* [PROBLEMS TO SOLVE]:
[1] Going by the text on Jiří Georg Dokoupil below, what are the answers to these questions?
(a) Which generation is the subject of renewed institutional interest?
(b) In what year was Dokoupil born?
(c) What two things did art carry in the world of his early years?
[2] Which towns, cities and countries does the text on Jiří Georg Dokoupil below mention by name? List them all.

Jiří Georg Dokoupil

Dokoupil: The Magnificent Restlessness of Pure Freedom
Artist Spotlight · The Collection Editorial
There is a particular kind of artist who refuses the comfort of a signature style, who treats the entire history of art as an open invitation rather than a set of constraints. Jiří Georg Dokoupil is that artist, and right now, with renewed institutional interest in the Neo Expressionist generation and a vigorous secondary market for works from the Cologne scene of the 1980s, his reputation is enjoying a richly deserved reassessment. Collectors who encountered his work decades ago are returning to it with fresh eyes, and a younger generation of buyers is discovering, often with something like shock, just how prescient and alive his practice remains. Dokoupil was born in 1954 in Krnov, in what was then Czechoslovakia, and his early years were shaped by the particular atmosphere of Central European cultural life under socialist governance, a world in which art carried both weight and risk.

* [DATASET CONTENT]:
First-principles data

Substitutional N complexed with substitutional Sb (N_Ge–Sb_Ge) in diamond-cubic germanium (Fd-3m) (at the experimental lattice parameters, charge state 0, C_3v symmetry) was studied in RPBE, where its mean N–Ge distance over 3 neighbors of the defect N atom in a 64-site cell with one k-point equals 1.966 Å.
First-principles data

DFT (PBEsol) gives BeMg3SeTe3 (P3m1, trigonal) a directional harmonic mean hole mass ⟨1/mh*⟩⁻¹ of 0.444 m_e, a modulus of rigidity (Hill average) of 15.00 GPa, an E_VRH of 40.25 GPa, a second-order elastic constant C11 of 61.86 GPa and a second-order elastic constant C12 of 31.32 GPa. vdW-DF3-opt1 predicts that La2AsTe (R-3m) (+1% biaxial strain in the (11-20) plane) has a calculated band-gap energy of 0.0 eV. AM05 gives GaAl4N5 (Imm2, orthorhombic) (remark: doubtful) an effective mass of electrons of 0.37 m_e. r2SCAN meta-GGA predicts that Cd5STe4 (I-4) has a cell volume per atom of 33 Å³ per atom. r²SCAN+D3(BJ) predicts that TiPt2Se3Te3 (P3m1) has a cell volume per atom of 24 Å³ per atom. PBEsol+D3(BJ) gives RbCuO2 (Cmcm, orthorhombic) a cell volume per atom of 18 Å³ per atom. In experiments on it, the volume is 19.50 Å³/atom (diffraction). PBEsol+DMFT gives LaRhGe3 (I4mm, tetragonal) a calculated band-gap energy of 0.0 eV. In the lab, LaRhGe3 (I4mm) shows a band gap of 0 eV (a metal, no gap). DFT (PBEsol) predicts that LiSc2TaO6 (R3, rhombohedral) (biaxially strained by +1.5% in the (0001) plane) has a cell volume per atom of 12 Å³ per atom.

* [SOLVED PROBLEMS]:
[1]
(a) The Neo Expressionist generation
(b) 1954
(c) Weight and risk

[2]
Cologne
Krnov
Czechoslovakia